Search code examples
pythonpandasapply

Pandas: too many indexers: using iloc in apply


I am working with the following dataframe and want to generate columns with 'grandchildren'. I wrote the function find_grandchild to extract the 'grandchildren' and tried to run it for the last column of every row using iloc via apply, but got the error 'too many indexers'. When I apply it to the same column using the column name in apply, I get the desired result.

data = {'Parent':['plant','plant','plant','cactus','algae','tropical plant','cactus','monstrera','blue_cactus','light_blue_cactus'],
       'Child': ['cactus','algae','tropical_plant','aloe_vera','green_algae','monstrera','blue_cactus','monkey_monstrera','light_blue_cactus','desert_blue_cactus_lightblue']}

df = pd.DataFrame(data)
df

def find_grandchild_list(row):
    grandchild_value = df.iloc[:,0] == row
    return [df[grandchild_value].iloc[:,-1]]

df

I want my final dataframe to look like this:

plant | cactus | aloe vera
plant | cactus | blue cactus | light blue cactus | desert_blue_cactus_lightblue
plant | algea | green_algea
plant | tropical_plant | monstrera | monkey monstrera

successful:

df.apply(lambda row : find_grandchild_list(row['Child']), axis=1)

error:

df.apply(lambda row : find_grandchild_list(row.iloc[:,-1]), axis=1)

For my final script, I cannot use column name, because I want to use apply repeatedly and always run on the last column. My error is probably due to a poor understanding of iloc, but I couldn't find documentation on iloc in the context of apply.


Solution

  • You are applying your lambda function to each row by specifying axis=1. [Ref]

    Therefore, row in your lambda function is a pd.Series of df.iloc[0], df.iloc[1], and others.
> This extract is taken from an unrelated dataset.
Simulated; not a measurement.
{"material": "amorphous Si₉₂Al₈ oxide", "nominal_atomic_percent": {"Al": 2.7, "O": 66.22, "Si": 31.08}, "how_its_cells_were_made": "The learned potential PET-MAD-S 1.6 cooled 6 melts of about 100 atoms (starting temperature 4400 to 4500 K) at 96 to 99 K/ps, with its pressure corrected to DFT's, to 45% of their starting temperature, and then to 300 K in a few ps. VASP, in r²SCAN+rVV10 without spin, then relaxed each glass's atoms and volume at 0 K. Springs kept the hot anions from pairing. So fast a quench leaves more disorder than a real glass has, and the composition may really crystallise or unmix.", "cells": 6, "density": {"method": "The volume that VASP's r²SCAN+rVV10 gave after the learned potential's quench.", "known_error": "It was 4% from the measured density (root mean square) in 45 oxide glasses and dense films.", "caution": "Some of these results are doubtful; see the notes after them.", "g_per_cm3": 2.21, "notes_on_the_results": {"caution": ["In cell 3, 12% of the volume lies over 2.2 Å from any atom, where another cell of this glass has 4%. Such holes can put the density, the conductivity and the dielectric constants far under a dense film's."]}}, "thermal_conductivity": {"method": "Calculated by the harmonic theory of Allen and Feldman, in r²SCAN+rVV10 without spin, by our plane-wave PAW DFT code. That relaxed each cell's atoms again at its volume, to 0.003 eV/Å, and found its force constants by perturbation theory, at 500 eV and Γ. They were interpolated to 4×4×4 wavevectors, with the long-ranged forces of the Born charges. A mode's diffusivity sums its couplings to the others by the heat flux, and we gave that sum's delta function a Gaussian's standard deviation of 1.5 meV, which is four spacings of the lower half of the modes. The modes have Bose–Einstein statistics, and the structure is frozen at every temperature. Anharmonicity, the long free paths of sound waves, any electrons' heat and a film's interfaces are left out.", "known_error": "It usually reads low, and it failed its check on films. For about 55 bulk oxide glasses at room temperature, it gave a median 0.8 of the measured value, and 0.65 to 1.1 for eight in ten. About a quarter of those were measured as diffusivities, which we multiplied by our own heat capacities. For 19 oxide and nitride films the median was 0.8 too, but that range was 0.5 to 1.6, and it predicted the changes between one laboratory's films no better than assuming none. In–Zn and In–Ga–Zn oxides read 0.45 to 0.75, and no oxide of Hf or Zr could be checked. Other temperatures are nearly unchecked, and the cold values can be much lower still, as Si₃N₄'s was at 100 K.", "numerical_tests": "In tests on three to fourteen oxide cells each, other k-points, a higher cutoff or HSE06 moved the value at 300 K by under 2%. Twice the atoms moved Al₂O₃'s by 2%, and SiO₂'s by −1 ± 8%. VASP's force constants, with our own sum, agreed within 3% in two cells.", "at_300_k_w_per_m_k": 0.951, "its_standard_error_over_the_cells": 0.03, "by_cell_at_300_k_w_per_m_k": {"1": 1.01, "2": 0.924, "3": 0.857, "4": 1.05, "5": 0.874, "6": 0.988}, "thermal_diffusivity_at_300_k_mm2_per_s": 0.583, "by_temperature_w_per_m_k": {"100 K": 0.47, "150 K": 0.656, "200 K": 0.786, "250 K": 0.88, "300 K": 0.951, "400 K": 1.05, "500 K": 1.11, "600 K": 1.15}}, "minimum_thermal_conductivity": {"method": "Cahill and Pohl's formula, for comparison, with the speeds of sound from Voigt's averages of VASP's r²SCAN+rVV10 elastic constants. For those a learned potential proposed how the ions follow a strain.", "known_error": "For about 75 oxides and nitrides, the value at 300 K was a median 1.0 times the measured one, and 0.7 to 1.6 for eight in ten. Such cells' Young's moduli average about a fifth under the measured ones, so the speeds are probably a tenth low.", "longitudinal_and_transverse_speeds_km_per_s": [6.02, 3.68], "at_300_k_w_per_m_k": 1.1, "at_high_temperature_w_per_m_k": 1.2}, "thermodynamics": {"method": "Our harmonic sums over the same r²SCAN+rVV10 modes of our DFT code, at constant volume.", "known_error": "They weren't checked against measurements. They leave out anharmonicity, expansion, the glass transition and the configurational entropy.", "heat_capacity_j_per_g_k": {"100 K": 0.259, "150 K": 0.41, "200 K": 0.538, "250 K": 0.646, "300 K": 0.737, "400 K": 0.877, "500 K": 0.972, "600 K": 1.04}, "vibrational_entropy_at_300_k_j_per_k_and_mole_of_atoms": 14.0, "zero_point_energy_mev_per_atom": 104.0}, "vibrations": {"method": "Our sums over the same harmonic r²SCAN+rVV10 modes and Allen–Feldman diffusivities of our DFT code, with the cells pooled. A participation ratio is 1 where all atoms share a mode's energy equally.", "known_error": "They weren't checked against measurements. In four cells of various glasses, VASP's wavenumbers agreed within about 5 cm⁻¹ (root mean square). So small a cell describes the lowest band poorly, and overstates a localised mode's participation ratio.", "columns": ["per cent of the modes", "their mean diffusivity in mm²/s", "per cent of the conductivity at 300 K", "their mean participation ratio at Γ", "per cent of the infrared intensity at Γ, by the Born charges of every cell"], "by_wavenumber_per_cm": {"0 to 100": [5.8, 1.032, 17.3, 0.52, 0.0], "100 to 200": [11.1, 0.9, 27.8, 0.52, 0.2], "200 to 300": [12.0, 0.672, 20.7, 0.49, 1.0], "300 to 400": [13.5, 0.497, 15.4, 0.49, 3.8], "400 to 500": [11.8, 0.34, 8.1, 0.46, 11.5], "500 to 600": [5.4, 0.301, 2.7, 0.39, 2.3], "600 to 700": [5.0, 0.422, 2.9, 0.38, 3.1], "700 to 800": [6.7, 0.327, 2.4, 0.31, 4.3], "800 to 900": [7.2, 0.169, 1.1, 0.25, 6.0], "900 to 1000": [2.5, 0.045, 0.1, 0.07, 7.5], "1000 to 1100": [8.8, 0.157, 0.7, 0.2, 44.1], "1100 to 1200": [7.4, 0.262, 0.7, 0.24, 13.0], "1200 to 1300": [2.8, 0.226, 0.2, 0.12, 3.1]}}, "dielectric_response": {"method": "Perturbation theory in r²SCAN+rVV10 by our DFT code, on a shifted 2×2×2 mesh, with the ions' part from the harmonic modes at Γ. One soft mode can dominate that part in a cell, so these are medians over every cell.", "known_error": "These weren't themselves checked against measurements. In 356 oxide cells both constants were a median 2% above those of a method in VASP, whose static constant erred by about 25% against measured oxides. That one was 1.6 to 1.8 times too high for five of nine films with much La or Zr, and only 0.4 to 0.6 of the four highest measured constants, those of Nb₂O₅, SrTa₂O₆, LaLuO₃ and a bismuth borate.", "electronic_dielectric_constant": 2.13, "static_dielectric_constant": 3.87, "mean_born_charges_e": {"Al": 2.59, "O": -1.61, "Si": 3.2}}, "run_times": ["r²SCAN+rVV10 relaxation, perturbation theory with a field and Allen–Feldman sums in our DFT code, 6 runs (98 to 101 atoms): 391 to 744 s each on 16 vCPUs (AMD EPYC)."]}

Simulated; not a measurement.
{"formula": "C24H20BrNO3", "space_group": "P1", "property": "spin–orbit splittings at the band edges", "method": {"name": "r²SCAN with spin–orbit coupling", "program": "dft", "known_error": "In our tests on 11 semiconductors with no atom heavier than tellurium, r²SCAN's split-off energies were typically 5% under the measured ones (in Carrier and Wei, arXiv:cond-mat/0403409), while its gaps are usually too narrow, and its spin splittings have had only one test against measurement (Sakano et al., arXiv:1205.3005)."}, "notes": ["The bands, and so the gap, were made self-consistent with spin–orbit coupling, with no atom moved.", "Coordinates of k are in the reciprocal axes of the conventional cell.", "The remaining notes are on the crystal's structure and ground state.", "In a crystal of molecules, the gap in r²SCAN+rVV10 was typically 35 to 45% narrower than by G₀W₀ in our tests."], "structure": {"cell": {"a": 7.134, "b": 8.184, "c": 9.341, "alpha": 72.45, "beta": 79.48, "gamma": 71.26}, "sites": [["C", "1a", 0, 0, 0], ["C", "1a", 0.0046, 0.2558, 0.3707], ["C", "1a", 0.0647, 0.4957, 0.6695], ["C", "1a", 0.1068, 0.8536, 0.2514], ["C", "1a", 0.1002, 0.5241, 0.9164], ["C", "1a", 0.1347, 0.9585, 0.1045], ["C", "1a", 0.1572, 0.7719, 0.5241], ["C", "1a", 0.1961, 0.472, 0.7863], ["C", "1a", 0.2091, 0.5087, 0.0309], ["C", "1a", 0.2544, 0.8061, 0.3635], ["C", "1a", 0.3883, 0.0295, 0.6749], ["C", "1a", 0.4014, 0.3977, 0.7732], ["C", "1a", 0.414, 0.4364, 0.0146], ["C", "1a", 0.4646, 0.8489, 0.7445], ["C", "1a", 0.471, 0.1019, 0.5327], ["C", "1a", 0.5117, 0.377, 0.8892], ["C", "1a", 0.6206, 0.7419, 0.6714], ["C", "1a", 0.6275, -0.0054, 0.4596], ["C", "1a", 0.7031, 0.8128, 0.5274], ["C", "1a", 0.805, 0.8309, 0.1857], ["C", "1a", 0.8358, 0.9331, 0.0402], ["C", "1a", 0.8463, 0.5244, 0.4391], ["C", "1a", 0.8841, 0.6935, 0.454], ["C", "1a", 0.9378, 0.793, 0.2924], ["H", "1a", 0.0203, 0.0863, 0.8883], ["H", "1a", 0.0517, 0.8947, 0.5462], ["H", "1a", 0.1574, 0.1728, 0.3637], ["H", "1a", 0.1366, 0.5545, 0.1297], ["H", "1a", 0.2634, 1.01, 0.0733], ["H", "1a", 0.2684, 0.7223, 0.604], ["H", "1a", 0.2653, 0.1138, 0.7301], ["H", "1a", 0.3269, 0.9112, 0.3424], ["H", "1a", 0.3724, 0.6851, 0.3518], ["H", "1a", 0.4007, 0.7903, 0.8553], ["H", "1a", 0.4146, 0.2429, 0.4773], ["H", "1a", 0.4781, 0.3606, 0.6714], ["H", "1a", 0.672, 0.3226, 0.8782], ["H", "1a", 0.6775, 0.6016, 0.7254], ["H", "1a", 0.689, 0.0547, 0.3488], ["H", "1a", 0.6749, 0.7819, 0.2183], ["H", "1a", 0.7309, 0.9624, 0.9588], ["H", "1a", 0.9166, 0.1938, 0.4672], ["H", "1a", 0.9381, 0.2802, 0.2672], ["H", "1a", 0.9398, 0.5805, 0.9271], ["O", "1a", 0.0163, 0.4199, 0.389], ["O", "1a", 0.685, 0.5004, 0.451], ["O", "1a", 0.9641, 0.3911, 0.6912], ["N", "1a", 0.0506, 0.6392, 0.5482], ["Br", "1a", 0.5634, 0.4318, 0.1654]], "relaxed_in": "r²SCAN+rVV10", "starting_structure": "a measured one from the Crystallography Open Database"}, "values": {"r²SCAN_gap_without_the_coupling_eV": 4.27, "r²SCAN_gap_with_the_coupling_eV": 4.27, "valence_top_at": "zone-boundary point k = (0, 0.5, 0)", "conduction_bottom_at": "Γ", "valence_spin_splitting_meV": 0, "valence_spin_splitting_coefficient_α_eV_Å": "under 0.05", "conduction_spin_splitting_meV": 0, "conduction_spin_splitting_coefficient_α_eV_Å": "under 0.05"}, "ground_state": {"method": "r²SCAN+rVV10", "program": "dft", "energy_above_hull_meV_per_atom": 223, "magnetic_order": "none"}, "notes_on_the_results": {"notes": ["Without the coupling, neither edge is a threefold level that lies clear of the other bands, so no split-off energy is given.", "Spins at the valence edge: the band's two branches lie within 1 meV of each other. Near the zone-boundary point k = (0, 0.5, 0) they have no splitting that is linear in k, or one with a coefficient under 0.05 eV Å. The fit gives about 0.006, which is too small to be resolved here.", "Spins at the conduction edge: the band's two branches lie within 1 meV of each other. Near Γ they have no splitting that is linear in k, or one with a coefficient under 0.05 eV Å."]}, "run_times": {"this_property": ["r²SCAN single point, 2 runs (49 atoms): 7 s (24 k-points) and 26 s (90 k-points) on 16 vCPUs (AMD EPYC).", "r²SCAN single point with band energies, 2 runs (49 atoms, 24 k-points): 23 s (bands at 45 k-points) and 43 s (bands at 93 k-points) on 16 vCPUs (AMD EPYC).", "r²SCAN+SOC single point with band energies (49 atoms, 24 k-points, with a search for the band edges over many further k-points): 85 s on 16 vCPUs (AMD EPYC).", "Together these used 49 vCPU-minutes."]}}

    df.apply(lambda row : print(type(row)), axis=1)
    >>>
    <class 'pandas.core.series.Series'>
    <class 'pandas.core.series.Series'>
    <class 'pandas.core.series.Series'>
    <class 'pandas.core.series.Series'>
    <class 'pandas.core.series.Series'>
    <class 'pandas.core.series.Series'>
    <class 'pandas.core.series.Series'>
    <class 'pandas.core.series.Series'>
    <class 'pandas.core.series.Series'>
    <class 'pandas.core.series.Series'>
    

    Because pd.Series has a 1-dimensional index, you can use row['child'], row[1], or row.iloc[1].